According to Mary Meeker's 2016 Internet Trends report, about 55% of Pinterest users use it to find or shop for a product. Additionally, about 75% of the content repinned on Pinterest originally comes from brands, the company says.
"People are very excited about the prospect of a complementary or additional player in the search space and I think the visual nature of Pinterest is something that is really unique to us and unique to the search experience," Mr. Kaplan said. "What you'll see us do is innovate in formats and targeting as it makes sense on search and takes advantage of the digital nature of how people search on this platform."
One company welcoming the changes is Target. Brent Rosso, VP-digital media at Target, says the company has been advertising on Pinterest for years because it sees similarities between how consumers browse on its website and how they use Pinterest to discover and search for new products.

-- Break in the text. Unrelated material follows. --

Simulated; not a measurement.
{"formula": "Rb2ReO4", "space_group": "C2/m", "property": "magnetic ground state among collinear orders", "method": {"name": "r²SCAN", "program": "dft", "known_error": "On insulators without a U in our tests, it told rightly whether a magnet has a net moment or is an antiferromagnet in 124 of 135, missed measured ordered moments by 0.4 μB on average, and gave an order to 9 of 22 that really have none. Its competing phases and elements may have used any of our builds. Put on one zero, their energies agreed within 0.13 meV per atom in nine of ten, but about one magnetic run in fifty ended in another state."}, "notes": ["The moments are spins alone, and a site's is that within a sphere whose radius is about 0.4 of its atom's shortest bond.", "A label such as O1 counts that element's sites, in the structure's order.", "The values with spin–orbit coupling rest on a further run, with no atom moved and the spins started along c. All the others leave it out."], "caution": "Some of these results are doubtful; see the notes after them.", "structure": {"cell": {"a": 13.171, "b": 6.303, "c": 7.742, "beta": 117.4}, "sites": [["Rb", "4i", 0.013, 0, 0.2394], ["Rb", "4i", 0.3446, 0, 0.2533], ["Re", "4i", 0.3244, 0, 0.7729], ["O", "4i", 0.1717, 0, 0.6493], ["O", "4i", 0.4176, 0, 0.6635], ["O", "8j", 0.1456, 0.2533, 0.1023]], "relaxed_in": "r²SCAN", "starting_structure": "a calculated one, made by putting other elements into a structure from the Materials Project or the Crystallography Open Database and relaxing it with the learned potential PET-OMat"}, "values": {"magnetic_order": "antiferromagnetic", "kind_of_order_is_decided_in_this_method": true, "net_moment_μB_per_formula_unit": 0.0, "site_moments_μB": {"Re": [0.28, -0.28], "O1": [0.06, -0.06], "O2": [0.07, -0.07], "O3": [0.07, -0.07]}, "with_spin_orbit": {"sizes_of_spin_moments_μB": {"Re": 0.28}}, "without_it_on_the_same_k_points": {"sizes_of_spin_moments_μB": {"Re": 0.28}}, "list_of_orders": [{"order": "the ground state's order (spins opposed in none of the Re–Re pairs at 4.33 Å, all at 4.90 Å and all at 5.70 Å)", "energy_meV_per_magnetic_atom": -3.9}, {"order": "spins opposed in none of the Re–Re pairs at 4.33 Å, half at 4.90 Å and half at 5.70 Å", "energy_meV_per_magnetic_atom": -3.6}, {"order": "spins opposed in all of the Re–Re pairs at 4.33 Å, half at 4.90 Å and half at 5.70 Å", "energy_meV_per_magnetic_atom": -3.3}, {"order": "spins opposed in all of the Re–Re pairs at 4.33 Å, all at 4.90 Å and none at 5.70 Å", "energy_meV_per_magnetic_atom": -3.3}, {"order": "parallel spins", "energy_meV_per_magnetic_atom": 0}]}, "ground_state": {"method": "r²SCAN", "program": "dft", "energy_above_hull_meV_per_atom": 23}, "notes_on_the_results": {"notes": ["By their coarse meshes of k-points, the list's energies can be several meV off.", "Spins are parallel out to 4.33 Å, and opposed in all of the Re–Re pairs at 4.90 Å and in all at 5.70 Å. The spins form alternating (010) layers, 3.2 Å apart.", "This is the lowest state found from 11 collinear starts. The list's distances and energies, per Re, are from rougher runs with fewer k-points, on the structure relaxed from parallel spins. With the full k-points, and relaxed only where that promised a gain, this state lies 3.9 meV per Re below parallel spins. Relaxing this order promised next to no gain, so its structure is the one to which the parallel start relaxed. The list leaves out further states, from −2.5 up.", "Where a spin is spread over several atoms, as here, the gap in r²SCAN was typically about half of HSE06's in our tests."]}}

"First, we know people on Pinterest are generally interested in shopping, so it allows Target to engage consumers at a moment of strong intent," Mr. Rosso said. "Second, these new offerings will allow us to connect more directly to Pinterest consumers and reach them in new ways."
Meanwhile, Pinterest has also given advertisers the ability, through partnerships with Acxiom and Epsilon (and potentially direct integrations with data management platforms in the future), to combine their data with Pinterest's to buy precise audiences in a similar fashion to how they're purchased on platforms such as Facebook, Mr. Kaplan said.
"There aren't any platforms that I'm aware of that have both of those sitting in the same platform," said Mr. Kaplan, who worked at Google for 12 years in areas including search and DoubleClick prior to joining Pinterest in March. "What we're doing is building what I would call a performance platform that's doing very sophisticated audience-based buying and tapping into the explicit intent that exists in search."
And advertisers can get very specific, as Pinterest has more than 400 signals that identify what a user's interests are.
Previously, advertisers could only buy affinities -- or categories like food or fashion -- and couldn't tailor an ad based on what they knew about the user, said Helen Lin, U.S. partnerships lead at Publicis Media.
"Now that we're able to bump up our client's first party data, they're excited because now they're going to be able to personalize their message," Ms. Lin said.
Ms. Lin heard about the updated strategy in meetings with Pinterest during the Cannes Lions Festival of Creativity and said she jumped at the opportunity for her holding company to be the first to leverage Pinterest's audience-based buying.
"We love the Pinterest platform because their searches are very heavily unbranded -- meaning users on its site are looking to discover new ideas and engage with new products and haven't necessarily decided on what they want," she said.